From d138e5d4e84e4d45232af3ab3e1abf3ddbbf6414 Mon Sep 17 00:00:00 2001
From: "Shahneous Bari, Md Abdullah" <md.abdullah.shahneous.bari@intel.com>
Date: Wed, 7 May 2025 18:29:32 +0000
Subject: [PATCH 4/5] Mark all ops with unsupported data types ready for
 conversion if not marked legal explicitly.

---
 mlir/lib/Dialect/GPU/Transforms/ImitateUnsupportedTypes.cpp | 5 +----
 1 file changed, 1 insertion(+), 4 deletions(-)

diff --git a/mlir/lib/Dialect/GPU/Transforms/ImitateUnsupportedTypes.cpp b/mlir/lib/Dialect/GPU/Transforms/ImitateUnsupportedTypes.cpp
index a0491cefdc0fa..f5c6a6eea8fa2 100644
--- a/mlir/lib/Dialect/GPU/Transforms/ImitateUnsupportedTypes.cpp
+++ b/mlir/lib/Dialect/GPU/Transforms/ImitateUnsupportedTypes.cpp
@@ -576,10 +576,7 @@ void mlir::configureImitateUnsupportedTypesLegality(
     // Check if the operation is inside a gpu.module.
     if (op->getParentOfType<gpu::GPUModuleOp>()) {
       // Check if the operation has any operands of type MemRefType.
-      for (Value operand : op->getOperands()) {
-        if (isa<MemRefType>(operand.getType()))
-          return typeConverter.isLegal(op);
-      }
+      return typeConverter.isLegal(op);
       // If no operands are of type MemRefType, mark it as illegal.
       return true;
     }

From 63336e47d191e8ba67d6bd85cdee434a9691d028 Mon Sep 17 00:00:00 2001
From: "Shahneous Bari, Md Abdullah" <md.abdullah.shahneous.bari@intel.com>
Date: Thu, 8 May 2025 10:41:43 +0000
Subject: [PATCH 5/5] Remove dead code.

---
 mlir/lib/Dialect/GPU/Transforms/ImitateUnsupportedTypes.cpp | 3 ---
 1 file changed, 3 deletions(-)

--------

• _YOUR OBJECTIVE_
Using the patch text above, answer these questions.
(a) On what date and at what time, with offset, is the patch with the subject "[PATCH 4/5]" dated?
(b) How many insertions and how many deletions are listed for that same patch?
(c) What is the subject line of the patch numbered 5/5, after the bracketed tag?

--------

First-principles data

## HfSSe, 2D slab, +1.5% in-plane biaxial strain
PBE results
lowest optical phonon at the zone centre (negative if imaginary): 103.0 cm⁻¹

## ordered InTe0.5Se0.5, 2D slab
r2SCAN results
lowest optical phonon at the zone centre (negative if imaginary): 35.47 cm⁻¹

## ZrSiO4 in F-43m
PET-MAD-S 1.6 (machine-learned potential) results
lowest optical phonon at the zone centre (negative if imaginary): -31.10 cm⁻¹

## GeSc2Se2Te2 in I-4m2
PET-OMat-S (machine-learned potential) results
lowest optical phonon at the zone centre (negative if imaginary): -88.23 cm⁻¹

First-principles data

| Compound | Symmetry | Theory | Remark | top zone-centre optical mode [cm⁻¹] |
|---|---|---|---|---|
| HfNb2RuN4 | P3m1 | PET-OMat-S (machine-learned potential) | without LO-TO splitting | 619 |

--------

• _TASK RESULT_
(a) Wed, 7 May 2025 18:29:32 +0000
(b) 1 insertion and 4 deletions
(c) Remove dead code.